I’m referring to “Specifying to the hosts and folders which instance should monitor them”.

Problem
In example if you have multiple site (DMZ, Intern, Customer etc) then you can create multiple site. For every ‘area’ a slave-site, where based on folder the host is monitored on a site.

Idea
Can we not have rules for this, so that you don’t need to have separated administration on witch Site the host need to be monitored. In a time where you buy ‘a service’ and your (the user) dont care on witch Site the host in monitored on. But for the admin it does, due performance/custom things/network rule set.

simon-mueller · September 1, 2020, 10:42pm

I don’t know if I understood you 100% right, but in a distributed setup you can choose the site which should monitor the host by editing the host and selecting the checkbox to choose from a dropdown menu:

sirbaas · September 2, 2020, 9:37am

Your completely correct.

For some background we got two teams, one managing the platform/datacenter and other team manage everything for customer applications. So in the eye of the application team they don’t care if the machine is running in DC1 or DC3, they want to monitor customer host/applications.

The platform/datacenter care more because they have to allocate resource, make network changes, security change and for example limit cross-datacenter communication.
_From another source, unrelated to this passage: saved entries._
Computed values

Ni5Si (space group Cmmm)
functional: DFT-LDA
mean atomic volume: 10.0 Å³/atom

ZnAl (space group R-3m)
functional: r2SCAN+D3(BJ)-ATM
mean atomic volume: 15.0 Å³/atom

Cr$_3$Ir (space group Pm-3n)
functional: GGA-PBEsol
mean atomic volume: 12.1 Å³/atom
lab value: volume 12.85 Å³/atom (diffraction)

TiIrGe (space group P63/mmc)
functional: DFT-LDA
mean atomic volume: 14.4 Å³/atom

ScY$_4$N$_5$ (space group I4/m)
functional: HSE
mean atomic volume: 13.9 Å³/atom

TiSeTe (space group P6$_3$mc)
functional: r2SCAN+rVV10
mean atomic volume: 25.4 Å³/atom

AcLuO$_2$Se (space group C2/m)
functional: GGA-PBEsol
mean atomic volume: 19.0 Å³/atom

Sc$_2$Au$_3$Zn (space group P-3m1)
functional: GGA-PBEsol
mean atomic volume: 17.7 Å³/atom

So when application-team add more host, they add the host to the folder (with ansbile/API/etc) customerA or customerB. Then the platform/datacenter need to run recurring automation script to say:
Machine1-customerA;DC1;site1-intern
Machine2-customerA;DC1;site1-dmz
Machine1-customerB;DC2;site2-intern
Machine2-customerB;DC2;site2-dmz
If they use other name or administration is not up to date. There are unnecessary error’s.
Automation like https://github.com/wrossmann/add-to-check_mk or https://github.com/tribe29/ansible-checkmk

It would really help if we can make rule in CheckMK to say: CustomerA (regulair expression) run in DC1 site1-intern and CustomerA-DMZ (regulair expression) run in DC1 site1-DMZ and so on. So that no matter what host are added. With will run on the correct site. Not forgetting the production-env/testing-env/develement-env etc.
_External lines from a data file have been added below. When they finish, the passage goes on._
First-principles data

r2SCAN predicts that triclinic Rb3LuBrCl5 in P1, No. 1 (remark: without LO-TO splitting) has an ω_max(Γ) of 268 1/cm.
MACE-MPA-0 (machine-learned potential) gives IrPd3In4 in P4/mmm (remark: doubtful: it relaxed to a cell whose proportions differ from the given one's by over 8%; without LO-TO splitting) an ω_max(Γ) of 163 1/cm.
PBEsol predicts that Ga3Al3N2Sb4 in P3m1 (remark: without LO-TO splitting) has an ω_max(Γ) of 681 1/cm.
r2SCAN+D3(BJ) gives cubic SiF4 in I-43m, No. 217 (at 8 GPa) (remark: without LO-TO splitting) an ω_max(Γ) of 992 1/cm.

DFT results

## monoclinic InGaZnO₄ (space group P2/m, monoclinic), Li–Sn complex (Li_Zn–Sn_In), row-ordered Ga/Zn, charge state 0, at the In site coordinated by 6 O (2.17–2.23 Å)
r²SCAN results
remark: such values missed their lab check
initial-state O 1s core-level binding energy shift relative to the pristine crystal for an atom 3.1 Å from the defect center (higher value of 2 inequivalent site types at that distance): 0.32 eV
initial-state chemical shift of the oxygen 1s binding energy for one atom 3.7 Å from the centre of the defect, referenced to the perfect lattice: 0.41 eV
initial-state chemical shift of the oxygen 1s binding energy for one atom 4.0 Å from the centre of the defect, referenced to the perfect lattice: -0.48 eV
First-principles data

* monoclinic Sc6Bi2SbS3 [C2/m, no. 12]: r²SCAN shortest distance from Sb to its first shell of neighbours 2.913 Å, longest distance from Sb to its first shell of neighbours 2.914 Å
* monoclinic Co2SbAsS2 [P2_1, no. 4]: HSE shortest distance from Sb to its first shell of neighbours 2.434 Å, longest distance from Sb to its first shell of neighbours 2.470 Å
* monoclinic BiSbTe5 [Cm, no. 8]: r2SCAN+D3(BJ) shortest distance from Sb to its first shell of neighbours 2.872 Å, longest distance from Sb to its first shell of neighbours 3.475 Å
* monoclinic AlGa2P2Sb [Cm, no. 8]: r²SCAN shortest distance from Sb to its first shell of neighbours 2.588 Å, longest distance from Sb to its first shell of neighbours 2.653 Å
* monoclinic InGa2Al3As4Sb2 [Cm, no. 8]: r²SCAN shortest distance from Sb to its first shell of neighbours 2.587 Å, longest distance from Sb to its first shell of neighbours 2.773 Å
* InSb [Cmcm]: r²SCAN (remark: doubtful: the k-mesh, or the interpolation on it, may be too coarse) shortest distance from Sb to its first shell of neighbours 2.850 Å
Simulation summary

compound  space group  theory  result
Ca2NiSn6 intermetallic  No. 38  r²SCAN  reflectance (450 nm) 53 %; reflectance (550 nm) 57 %; reflectance (633 nm) 59 %; reflectance (650 nm) 59 %
C4H5N2O3P  No. 14  r²SCAN+rVV10  electrons per atom (filled shells, C 2p) 2.8; band centre from the valence band top (filled shells, C 2p) -5.20 eV; electrons per atom (filled shells, H 1s) 0.6; band centre from the valence band top (filled shells, H 1s) -6.43 eV; electrons per atom (filled shells, P 3p) 1.4; band centre from the valence band top (filled shells, P 3p) -5.98 eV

simon-mueller · September 2, 2020, 7:27pm

Maybe you can get a hold of your problem by using the inheritance feature of checkmk folder? For every folder you create in WATO you can set properties which will be applied to all hosts inside it. For example at my former employer I used to create the following structure and apply settings to those folders:

Main Directory (/)
|_ Internal
|_ Customers
    |_ Customer A (monitored at site customer_a)
       |_ Network Devices
       |_ Virtual Machines
       |_ ...
    |_ Customer B (monitored at site customer_b)
       |_ Servers
       |_ Remoteboards
       |_ ....
    |_ Customer C (bigger one, don't set the site (yet))
      |_ Site 1 (monitored at customer_c_site_1)
        |_ Servers
      |_ Site 2 (...)
        |_ Servers
    |_ ...

Thus, you only have to set the directory when using automation which you could eg. name after some internal CustomerIds or other codenames which all teams understand altogether…

Another advantage of this is that when you create rulesets for eg. customer B and you apply the rules to the folder of customer B, you only need to restart the site of customer B and not all sites at the same time. There are checkmk users which needed even more separation. That’s when the CME was introduced.
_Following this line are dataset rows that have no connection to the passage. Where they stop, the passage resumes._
Calculated properties

- monoclinic Ba₂AcUO₆ (P2₁/c, No. 14): r²SCAN+U net magnetic moment 0.10 μB/atom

Simulation summary

YGa2 (C2/m) by r2SCAN → mean separation ⟨d⟩ between gallium and its 3 closest neighbors 2.532 Å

DFT results

Compound  Symmetry  Theory  Electrons per atom (filled shells, Cr 3d)  Band centre from the valence band top (filled shells, Cr 3d) [eV]  Electrons per atom (filled shells, Ga 4s)  Band centre from the valence band top (filled shells, Ga 4s) [eV]  Electrons per atom (filled shells, Ga 4p)  Band centre from the valence band top (filled shells, Ga 4p) [eV]
orthorhombic intermetallic Cr5Ga  Cmmm  r²SCAN  5.0  -2.33  1.1  -7.43  2.6  -3.39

Simulation summary

crystal  symmetry  functional  remark  magnetic moment per atom [Bohr magnetons per atom]  observed
CuLiO4V  Imma, No. 74  DFT-r2SCAN  -  0.0  saturation moment per atom = 0.1643 μB (single crystal, in a saturating field, along c, 1.3 K, pulsed-field magnetisation)
F4Hf  I4/mmm, No. 139  r2SCAN+rVV10  -  0.0  -
O2Zr  C2/c, No. 15  DFT-r2SCAN  -  0.0  -
Ir3O20Ru2Si2Ti3  Cmmm, No. 65  r2SCAN+U  the magnetic order is undecided  0.0  -
Al3Er2N5  P2/m, No. 10  DFT-r2SCAN  4f moments left out  0.0  -
Al4Ge5Pt  R-3m, No. 166  DFT-r2SCAN  -  0.0  -
SrLa3SbSe4  Cm  DFT-r2SCAN  -  0.0  -
AgGaO2  I-42d, No. 122  DFT-r2SCAN  -  0.0  -
MoNb2Te4  P-1, No. 2  r2SCAN+rVV10  the magnetic order is undecided  0.1  -
Th2AsON  P3m1  r2SCAN+rVV10  -  0.0  -
BaC2W  Cmce, No. 64  r2SCAN+rVV10  -  0.0  -
Bi2Ge2Mg  P1, No. 1  r2SCAN+rVV10  -  0.0  -
AlAu  P2_12_12_1, No. 19  DFT-r2SCAN  -  0.0  -
AlS3Sr2  Cm, No. 8  DFT-r2SCAN  -  0.0  -
Ge2N5TiZr  R3m, No. 160  DFT-r2SCAN  -  0.0  -
InN5Ti4  R-3m, No. 166  DFT-r2SCAN  -  0.0  -
Ba3P4W  Pnma, No. 62  DFT-r2SCAN  -  0.0  -
BeO5Si2  C2/m, No. 12  r2SCAN+rVV10  -  0.0  -
NiTeSe5  P1  r2SCAN+rVV10  -  0.0  -
CCoMg  P4_2/mmc, No. 131  DFT-r2SCAN  -  0.0  -
CoO6PdZr  Pc, No. 7  r2SCAN+U  the magnetic order is undecided  0.1  -
F10HN3O16P2Zr4  P1, No. 1  DFT-r2SCAN  -  0.0  -
GeO6Sn2  P2_1/c, No. 14  r2SCAN+rVV10  -  0.0  -
AlGeMn4Sn  P4/nmm, No. 129  DFT-r2SCAN  -  0.0  -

andreas-doehler · September 2, 2020, 7:35pm

The problem is that the property “monitored on site” is a host tag.
You can also not assign host tags with rules.

If you manage the host creating with the WATO API then you can make the decision at creation time with your rules. Is there a problem against this way?

sirbaas · October 3, 2020, 4:13pm

simon-mueller:

Maybe you can get a hold of your problem by using the inheritance feature of checkmk folder? For every folder you create in WATO you can set properties which will be applied to all hosts inside it. For example at my former employer I used to create the following structure and apply settings to those folders:
Main Directory (/)
|_ Internal
|_ Customers
    |_ Customer A (monitored at site customer_a)
       |_ Network Devices
       |_ Virtual Machines
       |_ ...
    |_ Customer B (monitored at site customer_b)
       |_ Servers
       |_ Remoteboards
       |_ ....
    |_ Customer C (bigger one, don't set the site (yet))
      |_ Site 1 (monitored at customer_c_site_1)
        |_ Servers
      |_ Site 2 (...)
        |_ Servers
    |_ ...
Thus, you only have to set the directory when using automation which you could eg. name after some internal CustomerIds or other codenames which all teams understand altogether…

Another advantage of this is that when you create rulesets for eg. customer B and you apply the rules to the folder of customer B, you only need to restart the site of customer B and not all sites at the same time. There are checkmk users which needed even more separation. That’s when the CME was introduced.

I like the idea of the customer separation, than the user can automate there task and just add host to the correct folder.
I think you have to understand that we have 50+ customer, where we provide a service (SAAS). The monitoring is only for internal use to meet the SLA-agreement. So CME doesn’t have that more benefits to have (I tested the CME 1.6 version). Besides that for the customer it doesn’t matter if everything is running in one of the other datacenter.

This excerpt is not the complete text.